Christianity was one of the monotheistic religions of pre-Islamic Arabia. Christianity had a large presence on the Arabian peninsula by the fifth century AD, with prominent communities located in Najran and Eastern Arabia.[1] Organized Christian communities in Arabia constructed churches, martyria and monasteries. These buildings enabled Christian leaders to display benefaction, communicate with locals, and act as a meeting point for officials and as a point of contact with Byzantine Christians.[2]
Early on, Christian communities were established around the peninsula.[3] During late antiquity, Arabia underwent a process of Christianization driven by Syrian Christian missionaries from the north and in South Arabia after the success of the Aksumite invasion of Himyar.[4][5] Byzantine Christian literature contains many accounts of Arab communities converting to Christianity. What typically first happens in these stories is that an Arabian community interacts with a monk (or other kind of holy man). Soon thereafter, the community renounces both polytheism and idol worship. Finally, a church is built. Examples of missionaries who are described in these stories included Ahudemmeh (d. 575), Euthymius the Great (d. 473), Simeon Stylites (died 459), and the events leading to the construction of the shrine of St. Sergius at Resafa patronized by Al-Mundhir III, leader of the Ghassanid tribe.[2] Overwhelmingly, these narratives come from Syrian and Iraqi texts.[6]

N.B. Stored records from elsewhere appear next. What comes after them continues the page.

* WMoN2 (P63/mmc): GGA-PBEsol theoretical band gap 0.00 eV
* AlCu2Ni (No. 65): EAM (force field) (remark: doubtful: it relaxed to a cell whose proportions differ from the given one's by over 8%) lowest optical phonon at the zone centre (negative if imaginary) 67.59 cm⁻¹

{"compound": "Sb3Al3N2As4", "space_group": "P3m1", "method": "DFT (PBEsol)", "calculated VBM–CBM gap [eV]": 0.00}
{"compound": "MgHgGe2As4", "space_group": "I-4", "system": "+2.4% [001] uniaxial strain", "method": "r2SCAN meta-GGA", "atomic volume [Å3/atom]": 25.2}
{"compound": "cadmium zinc lead arsenide CdZnPb2As4", "space_group": "I-4", "system": "in the unit cell of MgZnPb2As4", "method": "DFT (PBEsol)", "electronic density of states near the Fermi level (within about 0.2 eV) [states/eV per atom]": 0.083}
{"compound": "SnTeS4", "space_group": "C2/m", "method": "r2SCAN+D3(BJ)", "atomic volume [Å3/atom]": 23.8}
compound & symmetry & case & experiment & functional & remark & result \\
\hline
Zr6RuTe2 & P31m & neutral Te interstitial, 27-atom cell, from the pure elements & - & HSE06 hybrid DFT & doubtful: it includes the strain energy of another functional's geometry & E$_{form}$ 2.26 eV \\
TiIrGe(11$\bar{2}$0) surface & P$\bar{6}$m2 & slab thickness = 8.5 Å & - & v2-sregTM & - & electronic density of states near the Fermi level (within about 0.2 eV) 0.999 states/eV per atom \\
silver zinc tin sulfide (Ag$_{2}$ZnSnS$_{4}$) & Pmc2$_{1}$ & - & - & r2SCAN meta-GGA & - & heat of formation -0.46 eV atom⁻¹ \\
Nb$_{4}$GaTe$_{6}$Se$_{2}$ & Imm2 & neutral niobium antisite on the tellurium site (site 2 of 3), relative to the pure elements, supercell of 26 atoms & - & optB88-vdW & doubtful: it includes the strain energy of another functional's geometry & E$_{form}$ 2.95 eV \\
MgSnFeF$_{6}$(100) surface & C2 & slab thickness = 10.5 Å & - & HSE06 hybrid DFT & - & electron affinity χ 1.89 eV \\
Lu$_{2}$MnSe$_{4}$ & I4$_{1}$/amd & lutetium-site hafnium, 1/8 substitution & - & B3LYP & doubtful: the moment doesn't fit the electron count, so bands are partly filled on this k-mesh & computed maximum bandgap in the neighbourhood of the Fermi energy 1.453 eV; computed E$_{gap}$ (HOMO-LUMO) 0.000 eV; M$_{tot}$ per cell 19.5 μ_B; maximum atom-resolved spin moment 4.396 μ_B \\
InSb$_{3}$SeTe$_{5}$ & R3m & - & - & PBEsol+D3(BJ) & - & electronic density of states near the Fermi level (within about 0.4 eV) 0.183 states/eV per atom \\
InGa$_{3}$AlSb$_{5}$ & Cm & - & - & DFT (PBEsol) & - & Debye temperature derived from elastic moduli 244.0 K \\
LaNiO$_{3}$ & R$\bar{3}$c & - & a = 5.454, c = 13.101 Å (diffraction) & r2SCAN meta-GGA & - & unit-cell parameter a 5.427 Å; lattice parameter c 13.08 Å \\
Li$_{4}$CuCl$_{5}$ & R3m & lithium-site magnesium (site 3 of 4), 1/16 substitution & - & r2SCAN meta-GGA & doubtful: the moment doesn't fit the electron count, so bands are partly filled on this k-mesh & M$_{tot}$ per cell 0.556 μ_B; maximum atom-resolved spin moment 0.038 μ_B \\
Nb$_{5}$Sn & C2/m & tin-site aluminum, 1/4 substitution & - & DFT (PBEsol) & - & electronic density of states near the Fermi level (within about 0.4 eV) 0.863 states/eV per atom \\
ordered AlP$_{0.5}$As$_{0.5}$(100) surface & Pmn2$_{1}$ & slab thickness = 3.9 Å & - & PBEsol+D3(BJ) & - & computed E$_{g}$^dir 2.169 eV \\
Co$_{23}$B$_{6}$ & Fm$\bar{3}$m & cobalt-site silicon (next to 3 B), 1/23 substitution & - & PBEsol+DMFT & - & largest long-lived d-shell local moment in the paramagnetic state 1.286 μ_B; max. instantaneous d moment 1.794 μ_B \\
SnGe6Si & Cm & neutral Sn vacancy (next to 2 Ge and 2 Si), 32-atom cell, from the pure elements & - & DFT (PBEsol) & - & E$_{form}$ 2.64 eV \\
Pt$_{4}$AgCu$_{5}$(101) surface & P4/mmm & slab thickness = 10.8 Å & - & HSE06 hybrid DFT & - & work function 4.85 eV \\
Zr$_{6}$C$_{5}$ & C2/m & - & - & r2SCAN meta-GGA & - & shortest interatomic distance 2.252 Å \\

Computed values

Calculations on ErMnSi in Pnma, #62 with DFT (r2SCAN) (remark: 4f moments left out) yield a maximum local magnetic moment of 3.56 μ_B, a μ_0M_s of 0.00 T, an abs(P(EF)) of 0.00 % and a min(E_non-FM) − EFM of -129 meV per magnetic atom. With diffusion Monte Carlo on cohesion (with LDA's fixed nodes), we obtain for AlAsO4 in I-4 a DMC cohesive energy of 5.19 eV/atom. With DFT (r2SCAN), we obtain for the (201) surface plane of B20-type MnGe a surface formation energy of 1.04 J/m^2. Calculations on Ba2Ru3O10 in C2/m, #12 with DFT (r2SCAN) yield a bulk modulus B of 116 GPa. With DFT (r2SCAN), we obtain for Ag2MgSnS4 in P-4, #81 a calculated bandgap of 2.60 eV. With DFT (r2SCAN), we obtain for RbKSiO3 in Ama2, #40 a density ρ of 3.19 g/cm³, an energy above the lowest-energy combination of other phases of 24 meV atom⁻¹ and a cohesive energy Ec of 4.96 eV/atom. Calculations on the (210) surface plane of beta-K2SO4-type Cs2SeO4 with DFT (r2SCAN) yield a surface formation energy of 0.25 J/m^2. With DFT (r2SCAN), we obtain for the (110) surface of MgAl2Te4 in I-4 a surface formation energy of 0.46 J/m^2. Calculations on V3GaC2 in P63/mmc with DFT (r2SCAN) yield a shear modulus of elasticity of 151 GPa and an elastic modulus of 368 GPa. With hybrid DFT (HSE06), we obtain for Li3V5O8 in R-3m, #166 a ΔHf of -2.56 eV/atom. With DFT (r2SCAN), we obtain for the (100) surface of Mg6Ni in P-1 (no spin) a surface formation energy of 0.78 J/m^2. Calculations on BaBe2N2 in I4/mcm, #140 with r2SCAN+rVV10 yield a total magnetic moment per atom of 0.00 Bohr magnetons per atom.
Computed values

r2SCAN meta-GGA predicts that Au1 N1 Ni1 Sr2 (space group No. 123) has a unscreened plasma energy of free electrons of 3.56 eV, a least unscreened plasma energy over polarisations of 2.84 eV, a lowest plasmon of 2.96 eV, a width of clear window above plasmon of 0.00 eV, a sunlight absorbed by an opaque piece of 50 % and a daylight through a 10 nm film of 46 %.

formula & symmetry & case & theory & remark & top zone-centre optical mode [cm^-1] \\
\hline
Zr4CN3 & R-3m, #166 & [0001]–[1-100] shear strain: +3% & DFT (PBEsol) & without LO-TO splitting & 614 \\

First-principles data

[r2SCAN+rVV10] fcc aluminum(100) on top of tetragonal lanthanum oxychloride (001), fit 2: shortest interfacial contact distance = 3.27 Å, interfacial dipole = 0.177 eV
[r2SCAN+rVV10] hcp osmium(101̄1) on top of wurtz-stannite AgCd₂GaS₄(010): shortest interfacial contact distance = 2.36 Å, interfacial dipole = 0.622 eV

[r²SCAN] ordered Ge0.125Si0.875 in Pm, neutral Ge monovacancy, 32-atom simulation cell: average outward breathing displacement of the defect's nearest neighbours = -0.154 angstrom, max. displacement of host atoms = 0.300 angstrom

crystal & system & theory & remark & interaction energy at a separation of 1.2 Å [eV] & interaction energy at a separation of 1.3 Å [eV] & interaction energy at a separation of 1.4 Å [eV] & interaction energy at a separation of 1.5 Å [eV] & interaction energy at a separation of 1.6 Å [eV] & interaction energy at a separation of 1.8 Å [eV] \\
\hline
Ga–Se pair (neutral atoms, isolated) & zero of energy at infinitely separated atoms, lowest electronic state obtained & scalar-relativistic Hartree-Fock & not checked against measurements & 44.80 & 28.65 & 17.89 & 10.66 & 5.821 & 0.624 \\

At the r²SCAN level, tetragonal ZnIr5Mg2B2 (P4/mbm) shows an Ir 5d PDOS at E<sub>F</sub> (states/eV/Ir atom) of 0.37, a Zn 3d PDOS at E<sub>F</sub> (states/eV/Zn atom) of 0.028 and a B 2p PDOS at E<sub>F</sub> (states/eV/B atom) of 0.19. According to r²SCAN, VMoSi (P-62m) has a V 3d PDOS at E<sub>F</sub> (states/eV/V atom) of 0.53, a Mo 4d PDOS at E<sub>F</sub> (states/eV/Mo atom) of 0.29 and a Si 3p PDOS at E<sub>F</sub> (states/eV/Si atom) of 0.052. According to r²SCAN, Pd<sub>15</sub>Cu<sub>4</sub>In (P4/mmm) has a Pd 4d PDOS at E<sub>F</sub> (states/eV/Pd atom) of 1.15, a Cu 3d PDOS at E<sub>F</sub> (states/eV/Cu atom) of 0.15, an In 5s PDOS at E<sub>F</sub> (states/eV/In atom) of 0.14 and an In 5p PDOS at E<sub>F</sub> (states/eV/In atom) of 0.19. At the r²SCAN level, Ca<sub>2</sub>CoAl<sub>4</sub>Ge<sub>2</sub> (I4/mmm) shows a Ca 3d PDOS at E<sub>F</sub> (states/eV/Ca atom) of 0.17, a Co 3d PDOS at E<sub>F</sub> (states/eV/Co atom) of 0.20, an Al 3p PDOS at E<sub>F</sub> (states/eV/Al atom) of 0.20, a Ge 4s PDOS at E<sub>F</sub> (states/eV/Ge atom) of 0.010 and a Ge 4p PDOS at E<sub>F</sub> (states/eV/Ge atom) of 0.24. At the r²SCAN level, Pd6Al2B (Fm-3m) shows a Pd 4d PDOS at E<sub>F</sub> (states/eV/Pd atom) of 0.29, an Al 3p PDOS at E<sub>F</sub> (states/eV/Al atom) of 0.50 and a B 2p PDOS at E<sub>F</sub> (states/eV/B atom) of 0.24. At the r²SCAN level, LaY<sub>4</sub>P<sub>5</sub> (Immm) shows a La 5d PDOS at E<sub>F</sub> (states/eV/La atom) of 0.069, a La 4f PDOS at E<sub>F</sub> (states/eV/La atom) of 0.018, an Y 4d PDOS at E<sub>F</sub> (states/eV/Y atom) of 0.055 and a P 3p PDOS at E<sub>F</sub> (states/eV/P atom) of 0.065. According to r²SCAN, SmMgIn (P-62m) has a Sm 5d PDOS at E<sub>F</sub> (states/eV/Sm atom) of 0.26, an In 5s PDOS at E<sub>F</sub> (states/eV/In atom) of 0.001 and an In 5p PDOS at E<sub>F</sub> (states/eV/In atom) of 0.084. At the r²SCAN level, SrMgGaGe<sub>2</sub> (I-4m2) shows a Sr 4d PDOS at E<sub>F</sub> (states/eV/Sr atom) of 0.27, a Ga 4s PDOS at E<sub>F</sub> (states/eV/Ga atom) of 0.093, a Ga 4p PDOS at E<sub>F</sub> (states/eV/Ga atom) of 0.24, a Ge 4s PDOS at E<sub>F</sub> (states/eV/Ge atom) of 0.068 and a Ge 4p PDOS at E<sub>F</sub> (states/eV/Ge atom) of 0.41.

Christianity in Arabia before Islam is also known from regular mentions of Christian communities in the Quran and in the evidence from a growing number of known pre-Islamic Arabian inscriptions, such as the Hima Paleo-Arabic inscriptions.[7]
[...] the final phases of Christianisation of the phylarchic border tribes in the erstwhile Provincia Arabia came with the formation of an ethnically Arab episcopate, and the designation by Juvenal of Jerusalem (d. 458) of a 'bishop of encampments'. But central and western Arabia were not only bordered by Christianised lands to the north. This pagan reservation was in fact surrounded by Christian polities, and populations whose Christianity was largely of indeterminate character and uncertain extent, theologically porous and minimal.
[...] Christian communities [...] did not exist in the interior of the Hijāz, around Mecca and Yathrib; in Mecca our sources mention only a few individuals who were Christians. This region was nevertheless in touch with the Christian world outside Arabia, if only through trade. The later Arabic sources lay particular emphasis on the dependence of Quraysh on trade with Syria. The claim is credible, as they may have been helping meet the apparently insatiable demand of the Roman army for leather.